**Reading text:**
Shell = GNU bash 3.1.17
man = 1.6c
Distribution = Slackware 12.0
Hi: How is this possible?:
I issue 'man /usr/local/share/man/man1/mplayer.1' and I get instant access to the man page. This is in accordance to man's man page. That is, the argument is here a file specification. Now, watch this:
$ ls /usr/local/share/man/man1/mplayer.1
$ man -M /usr/local/share/man/man1 mplayer
$ No manual entry for mplayer
I consider this a clear contradiction with man's man page, regardless of the linux system and of the settings the user could have done to the system. But, needless to say, I may be wrong. Am I? Thanks for reading and regards.
P.S.: it would be the strangest thing in the world that the manual for such a program as man is wrong. I see it. Unfortunately, man pages only state a date (and sometimes not even this). While from linux programs, --version gives a number and only sometimes a date. For example, it could be that the man page version in my system is written for a version of man which is older than the one in my system. Or newer. The fault, in this case, would be in the package builder. But there should be in linux a way of knowing for certain that a manual corresponds with the program.
According to my "man man", the -M option says this.
Specify an alternate manpath to use. By default, man uses manpath derived code to determine the path to search. This option overrides the $MANPATH environment variable and causes option -m to be ignored.
A path specified as a manpath must be the root of a manual page hierarchy structured into sections as described in the man-db manual (under "The manual page system"). To view manual pages outside such hierarchies, see the -l option.
If I run "man -M /usr/local/share/man/ program" (removing the "man1") it works as expected, probably because it then has a proper hierarchy to search.

**Directions:**
Use the forum thread about the man command to answer these questions.
(a) Which Linux distribution and version does the thread list?
(b) According to the quoted description of the -M option, which environment variable does this option override?
(c) Which option does the same description point to for viewing manual pages outside a structured hierarchy?

**Source information:**
{"formula": "RuCuAl3", "sg": "I4mm", "case": "(110) surface, 4.4 Å film", "xc": "DFT (r2SCAN)", "⟨dNN⟩ [Å]": 2.555, "film thickness measured between the outermost atomic centers [Å]": 2.403, "minimum distance between any two atoms [Å]": 2.511}
{"formula": "Ta-Nb-Ru compound TaNb₂Ru₅", "sg": "Pbam", "case": "(100) surface plane, thickness t = 10.8 Å", "xc": "DFT (r2SCAN)", "⟨dNN⟩ [Å]": 2.564, "film thickness measured between the outermost atomic centers [Å]": 9.726, "minimum distance between any two atoms [Å]": 2.412}
{"formula": "Nb-Mo-Ga compound Nb₂MoGa₂", "sg": "P4/mbm", "case": "(101) surface plane, thickness t = 6.2 Å", "xc": "DFT (r2SCAN)", "⟨dNN⟩ [Å]": 2.572, "film thickness measured between the outermost atomic centers [Å]": 5.229, "minimum distance between any two atoms [Å]": 2.508}
{"formula": "Ti-Ru-Ni-Al compound TiRu₂Ni₃Al₄", "case": "slab model of the (110) surface, thickness ~8 Å, Ag replacing the outermost Al atoms", "xc": "DFT-PBEsol", "⟨dNN⟩ [Å]": 2.459, "vertical distance between the top and bottom atoms [Å]": 8.032, "separation between a replacement atom and the closest atom in the rest of the thin film [Å]": 2.567}
{"formula": "TbZrSb", "sg": "I4/mmm", "case": "(100) surface, 4.2 Å film", "xc": "DFT-PBEsol", "⟨dNN⟩ [Å]": 3.007, "film thickness measured between the outermost atomic centers [Å]": 2.155, "minimum distance between any two atoms [Å]": 2.979}
{"formula": "CaMgAgGa", "sg": "F-43m", "case": "(110) surface, 4.9 Å film", "xc": "DFT (r2SCAN)", "⟨dNN⟩ [Å]": 2.845, "film thickness measured between the outermost atomic centers [Å]": 3.371, "minimum distance between any two atoms [Å]": 2.798}
{"formula": "Y-Zn-Sn compound YZnSn₂", "sg": "P4/nmm", "case": "(100) surface plane, thickness t = 4.3 Å", "xc": "DFT (r2SCAN)", "⟨dNN⟩ [Å]": 2.769, "film thickness measured between the outermost atomic centers [Å]": 3.140, "minimum distance between any two atoms [Å]": 2.610}
{"formula": "Fe3B2", "sg": "P4/mbm", "case": "(101) surface, 7.5 Å film", "xc": "DFT-PBEsol", "⟨dNN⟩ [Å]": 1.974, "film thickness measured between the outermost atomic centers [Å]": 6.741, "minimum distance between any two atoms [Å]": 1.778}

**The answer:**
(a) The thread lists Slackware 12.0.
(b) The -M option overrides the $MANPATH environment variable.
(c) It points to the -l option.